President Barack Obama recently proposed a bold idea: Provide two years of free community college for everyone by covering enough tuition to get students who perform well academically an associate’s degree. A laudable goal, and the higher education debate truly needs ambitious proposals of this kind. But lost amid the theatrics surrounding the administration’s community college proposal was a less noticed, yet arguably more practical legislative solution introduced to the immediate challenge of applying for student aid.

Hours after the opening of the 114th Congress, Sen. Lamar Alexander, R-Tenn., introduced bipartisan legislation designed to simplify student aid. Admittedly, next to the promise of free college, topics such as improving governmental forms don’t generate as much excitement. Yet, the Senate bill is actually more pragmatic, more likely to pass and doesn’t carry the significant cost challenges of the president’s proposal. Even with free college, there will still be only one “on-ramp” for families to access hundreds of billions of dollars in college grants and loans: the Free Application for Federal Student Aid. Currently, that on-ramp is near impossible for some to access.

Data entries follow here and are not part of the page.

Calculated properties

When Cd substituting for Sn in Zr5Sn3 (space group P63/mcm) (1 in 12) is calculated with DFT-r2SCAN, the substitutional energy is 1.57 eV.

We ran DFT-PBEsol on Zn substituting for Ge (4-fold site) in YPt2Ge2 (space group Cmme) (1 in 12) and found that its substitutional energy is 0.00 eV.

We ran DFT-r2SCAN on P at the N position (PN) (3-fold site) in Zr3N4 (zirconium(IV) nitride) (space group R-3m) (1 out of 28) and found that its substitutional energy is 1.89 eV.

We ran MACE-MPA-0 (machine-learned potential) on As substituting for O (site 1 of 2) in Sr2AlNbO6 (space group I4/m) (1 in 24) and found that its substitutional energy is 8.12 eV.

When Ag substituting for Ni in RuPt2NiAl4 (space group I4/mmm) (1 in 4) is calculated with MACE-MPA-0 (machine-learned potential), the substitutional energy is 1.17 eV.

We ran r2SCAN+SOC on Ag substituting for Ir in Ca2La2Ir (space group P2/m) (1 in 6) (remark: doubtful: it includes the strain energy of another functional's geometry) and found that its substitutional energy is 1.90 eV.

We ran SevenNet-l3i5 (machine-learned potential) on Ag at the Cu position (AgCu) in Bi3CuLa5 (space group P6_3/mcm) (1 out of 4) and found that its substitutional energy is -0.12 eV.

When Sc substituting for Hf in HfPdSn (space group P63mc) (1 in 12) is calculated with DFT-HSE06, the substitutional energy is -0.77 eV.

When F at the O position (F_{O}) in VBaO2H (space group Pmmm) (1 out of 12) is calculated with DFT-r2SCAN (remark: doubtful: it includes the strain energy of another functional's geometry), the substitutional energy is -0.47 eV.

We ran DFT-PBEsol on Pb at the Ag position (PbAg) (next to 5 Ag and 5 Sc) in Ag3AuSc2 (space group P4mm) (1 out of 12) and found that its substitutional energy is 0.35 eV.

When Mn at the Ta position (MnTa) (next to 6 Ir, 5 Si and 4 Ta) in Ir4Ta3ZrSi4 (space group Pm) (1 out of 6) is calculated with DFT-PBEsol, the substitutional energy is 1.56 eV.

When Ti substituting for V in VTaO4 (space group I-4m2) (1 in 5) is calculated with r2SCAN+rVV10, the substitutional energy is -1.89 eV.

We ran BEEF-vdW on Sn at the Ga position (SnGa) in GaZnMn2 (space group P4/mmm) (1 out of 8) (remark: doubtful: it includes the strain energy of another functional's geometry) and found that its substitutional energy is 0.88 eV.

When Zn at the Ga position (ZnGa) in SnGa2Au5La (space group P4/mmm) (1 out of 8) is calculated with SCAN+rVV10 (remark: doubtful: it includes the strain energy of another functional's geometry), the substitutional energy is 0.32 eV.

When Bi at the Ge position (BiGe) (site 2 of 3) in IrGe4 (space group P3_121) (1 out of 24) is calculated with DFT (LDA) (remark: doubtful: it includes the strain energy of another functional's geometry), the substitutional energy is 0.74 eV.

We ran AM05 on Sn substituting for Si (3-fold site) in La2CuSi2 (space group C2/m) (1 in 12) (remark: doubtful: it includes the strain energy of another functional's geometry) and found that its substitutional energy is 0.53 eV.

We ran PET-OMat-S (machine-learned potential) on Hf substituting for Zr in MgZrAu6 (space group C2/m) (1 in 4) and found that its substitutional energy is 0.11 eV.

When Si substituting for Pd in TaPd2 (space group Immm) (1 in 18) is calculated with DFT-r2SCAN, the substitutional energy is 0.27 eV.

When Ta substituting for Hf in Hf2TiNbSi8 (space group C222) (1 in 8) is calculated with DFT-r2SCAN, the substitutional energy is 0.04 eV.

When S at the Se position (SSe) in ordered MgSe0.5Te0.5 (space group R3m) (1 out of 16) is calculated with DFT-HSE06, the substitutional energy is -0.09 eV.

We ran DFT-HSE06 on Bi at the Sn position (BiSn) in SnMnAg2S4 (space group I-4) (1 out of 4) (remark: doubtful: it includes the strain energy of another functional's geometry) and found that its substitutional energy is 1.71 eV.

We ran PET-MAD-S 1.6 (machine-learned potential) on F at the B position (FB) (site 3 of 3) in ω-tungsten diboride (1 out of 32) and found that its substitutional energy is 1.73 eV.

We ran DFT-PBEsol on Hg at the Zn position (HgZn) in Zn4Cu4Au (space group I4/mmm) (1 out of 12) and found that its substitutional energy is 0.70 eV.

When Sc at the Hf position (ScHf) in HfSi2 (hafnium disilicide) (space group C2/c) (1 out of 10) is calculated with PET-OMat-S (machine-learned potential), the substitutional energy is -0.08 eV.

When Y substituting for Ba in Ba2LuTaO6 (space group Fm-3m) (1 in 8) is calculated with DFT-PBEsol, the substitutional energy is 1.42 eV.

We ran DFT-r2SCAN on Au at the Pb position (AuPb) (next to 5 Se and 1 Te) in ordered PbSe0.4Te0.6 (space group Fmmm) (1 out of 15) (remark: doubtful) and found that its substitutional energy is 2.04 eV.

When Ni at the Fe position (NiFe) in TlFe2S2 (space group I4/mmm) (1 out of 10) is calculated with PET-OMat-S (machine-learned potential), the substitutional energy is 0.21 eV.

We ran DFT (LDA) on Re at the Pb position (RePb) in PbO (lead(II) oxide) (space group P4/nmm) (1 out of 16) and found that its substitutional energy is 2.48 eV.

We ran DFT-r2SCAN on Si at the Ge position (SiGe) in Cu2GeS3 (copper germanium sulfide) (space group Cmc2_1) (1 out of 6) and found that its substitutional energy is -0.86 eV.

We ran rev-vdW-DF2 on O at the N position (ON) in PdBaN (space group P4_2/mmc) (1 out of 8) (remark: doubtful: it includes the strain energy of another functional's geometry) and found that its substitutional energy is -2.88 eV.

When K at the Na position (KNa) (site 4 of 4) in MgNa4Ge2Se6 (space group C2) (1 out of 8) is calculated with DFT-r2SCAN, the substitutional energy is 0.02 eV.

We ran SevenNet-l3i5 (machine-learned potential) on Si at the O position (SiO) in pyrite-type tin dioxide (1 out of 16) and found that its substitutional energy is 5.01 eV.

America’s financial aid application is a maze which we demand students and their parents to navigate — and research suggests fewer apply and enroll because of its unnecessary complexity. National leaders and experts (for example, the American Dream 2.0 coalition convened by HCM Strategists) confirm the need for a simpler, more transparent financial aid system with fewer barriers to innovation — exactly the construct of the bill introduced in the Senate last week.

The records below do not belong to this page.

DFT results

Calculations on In$_3$GaN$_4$ [Pm, #6] with GFN1-xTB (tight binding) yield a bulk modulus K of 82 GPa.
Calculations on In$_6$AsP$_2$Sb$_3$ [P31m, #157] with PBE yield a bulk modulus K of 44 GPa.
With PET-OMat-S (machine-learned potential), we obtain for HfTiGe$_2$Si$_2$ [C2, #5] a bulk modulus K of 121 GPa.
With MACE-MPA-0 (machine-learned potential), we obtain for LuSc2TaO7 [C2221] a bulk modulus K of 156 GPa.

First-principles data

## Ce1 O1 P1 Pt1 (space group P4/nmm, No. 129), pressure: 16 GPa
r²SCAN results
cell volume per atom: 14.6 Å³/atom

## O3 Sb1 Sc1 (space group R3m, No. 160)
HSE results
cell volume per atom: 14.9 Å³/atom

## Hf3 N8 Si3 (space group R3, No. 146)
PET-OMAD-S (machine-learned potential) results
cell volume per atom: 11.6 Å³/atom

## Mg2Cd3ZnS6 (space group P2/m), -3% uniaxial strain along [001]
r²SCAN results
cell volume per atom: 18.8 Å³/atom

The cumbersome FAFSA form can be simplified significantly, providing students with an up-front understanding of how much they can expect to receive. Today, most students only learn how much aid they can get after colleges admit them. That’s an archaic practice in an American society defined by increased consumer choice and transparency. Further, the framework by which students are evaluated for aid must also evolve. We could get basically the same results with only two variables: adjusted gross income and number of individuals in the family.

In a November 2013 testimony to the Senate with Judith Scott-Clayton of Teachers College at Columbia and Kim Cook of the National College Access Network, we endorsed drafting a bill which automatically qualifies students receiving free and reduced school lunches for the maximum federal grant — enough to make community college free today in 45 states. This is the kind of clear message we know we can pay for. In fact, if these students could fill out the cumbersome FAFSA, they’d already qualify for the maximum grant. The fact that they don’t already do this just underscores the problem.

States and colleges, which use information from the federal application to allocate the hundreds of millions they spend on student aid, can trust that a simpler form will be just as good at identifying the nation’s neediest students. Less obvious, but no less important benefits would also include the liberation of armies of mentors and counselors who currently spend much of their time helping students complete aid forms rather than helping advise them to make smart, responsible decisions. Those education specialists can be much more effective guiding other aspects of the application process, such as ensuring students enroll in courses and degree pathways they can complete on-time.

These very features, openly embraced by members of both parties and encapsulated in last week’s Senate legislation, can make a major difference in advancing the scope and reach of college opportunity and affordability. Reauthorization of the Higher Education Act, expected later this year, is vital — it will impact so many aspects of our system. But for many years, politicians have simply deferred all education policy to be included in that legislation, essentially delaying any progress.

After a decade of experimenting and studying this approach, we are confident that simplifying student aid is an incremental evolution that can deliver significant returns and improvements. In our constant quest to allow more Americans the opportunity to travel on the higher-education highway, fixing its on-ramp has to be a 2015 Washington priority.

Bridget Terry Long is a professor at Harvard’s Graduate School of Education; Kristin Conklin is a partner at HCM Strategies.